Dissidents led by New York money manager Jonathan Iseson won a proxy fight for control of NetSol International Inc., a money-losing software developer, and immediately replaced top management.
The insurgents owned 26% of the Calabasas-based company's stock when Iseson's group in April instigated its proxy bid to oust NetSol's management.
Though management held 41% of the company's shares, the dissidents won when shareholders voted their seven-member slate to the board, giving them control of the company.
The three brothers who ran NetSol were replaced. After being ousted, Najeeb Ghauri, 46, said in a phone interview he still considers himself chief executive. Cary Burch was named new CEO; dissident Peter Sollenne, 52, assumed posts previously held by former President Salim Ghauri, 45, and Naeem Ghauri, 43, who was chief operating officer.
Iseson's Blue Water hedge funds were the top performers in last year's first quarter, fueled by a 250% increase in NetSol, their largest holding.

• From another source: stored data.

Calculated properties

We ran PBEsol on Ca4NiO6 [R-3c] (remark: without LO-TO splitting) and found that its highest-frequency Γ mode without LO–TO splitting is 563 cm-1.
When CsInCuSe2 [Cmme] is calculated with MACE-MPA-0 (machine-learned potential) (remark: doubtful: it relaxed to a cell whose proportions differ from the given one's by over 8%; without LO-TO splitting), the highest-frequency Γ mode without LO–TO splitting is 160 cm-1.
We ran PBEsol on Fe2PtPdNi2 [P4/mmm] (remark: without LO-TO splitting) and found that its highest-frequency Γ mode without LO–TO splitting is 275 cm-1.
We ran PET-OMat-S (machine-learned potential) on Ag7Zn3 [C2/m] (remark: without LO-TO splitting) and found that its highest-frequency Γ mode without LO–TO splitting is 172 cm-1.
Simulation summary

| Crystal | Space group | Case | Functional | Remark | Result | lab value |
|---|---|---|---|---|---|---|
| CuPt-ordered InGaP2 | - | (10-10) plane strained biaxially by +2% | BEEF-vdW | - | volume 24.5 Å³/atom | - |
| InAl4P5 | Imm2 | +2.25% shear strain between [100] and [001] | MACE-MPA-0 (machine-learned potential) | - | energy relative to the unstrained cell 1.970 meV/atom; shear stress 1.286 GPa | - |
| trigonal CdZn5Se2Te4 | P3m1, #156 | - | DFT-PBEsol | - | elastic Debye temperature 219.6 K | - |
| orthorhombic ScGa2AlN4 | Cmmm, #65 | (010) plane strained biaxially by +1% | evGW0@r2SCAN | - | calculated smallest direct gap 1.548 eV | - |
| tetragonal Rb2PoCl6 | I4/m, #87 | - | hybrid DFT (HSE06) | - | calculated smallest direct gap 4.504 eV | - |
| MgAsSe2Br | C2/m | - | DFT (r2SCAN) | - | electron effective mass 0.34 m_e | - |
| monoclinic Cs2HgPo2 | C2/m, #12 | uniaxial strain ∥ [001]: +1.5% | DFT-PBEsol | - | volume 51.4 Å³/atom | - |
| rhombohedral CaPdP2O6 | R3, #146 | - | DFT (r2SCAN) | - | lowest optical phonon at the zone centre (negative if imaginary) 76.92 cm⁻¹; mean electronic relative permittivity 3.051; long-wavelength refractive index (mean over directions) 1.747 | - |
| hexagonal MoVS2Se2 | P-6m2, #187 | - | rVV10 | - | lattice constant a 3.290 Å; lattice constant c 12.51 Å; density 5.224 g/cm³; mean distance to the nearest neighbour 2.479 Å | - |
| HgGeS | P3m1 | -2.4% biaxial strain in the (0001) plane | rVV10 | - | volume 25.9 Å³/atom | - |
| zinc-blende GaAs | F-43m, #216 | - | hybrid DFT (HSE06) | - | calculated smallest direct gap 1.427 eV | band gap = 1.43 eV (bulk) |
| Tl2ZrCl4IBr | Cm | - | WC | doubtful: it includes the strain energy of another functional's geometry | formation energy -1.39 eV/atom | - |
| hexagonal Hf5AlC2 | P-6m2, #187 | - | DFT-PBEsol | - | density of states within about 0.2 eV of the Fermi level 0.382 states/eV per atom; shear modulus (Hill average) 95.22 GPa; Young's modulus (Hill average) 233.6 GPa; elastic constant C11 282.1 GPa; elastic constant C12 90.03 GPa; elastic constant C13 68.38 GPa | - |
| trigonal SnSi2 | P3m1, #156 | (0001) plane strained biaxially by +1.2% | DFT (r2SCAN) | - | volume 25.2 Å³/atom | - |
| orthorhombic PtRhCu2 | Cmmm, #65 | - | PET-OMat-S (machine-learned potential) | - | formation energy 0.02 eV/atom | - |
| monoclinic ZrMo2Se8 | C2/m, #12 | - | r2SCAN+D3(BJ) | - | lowest optical phonon at the zone centre (negative if imaginary) -78.81 cm⁻¹ | - |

Blue Water's fortunes flagged, and the thinly traded stock collapsed after it became widely known that Iseson's purchases were the primary force driving NetSol. More than $100 million was erased from the value of Blue Water funds by NetSol's decline.
NetSol, which develops software in Pakistan, plunged more than 90% from a high of $75 last year to 63 cents in April. The shares fell about $1.23, or 26%, to close at $3.57 on the Nasdaq Small-Cap Market.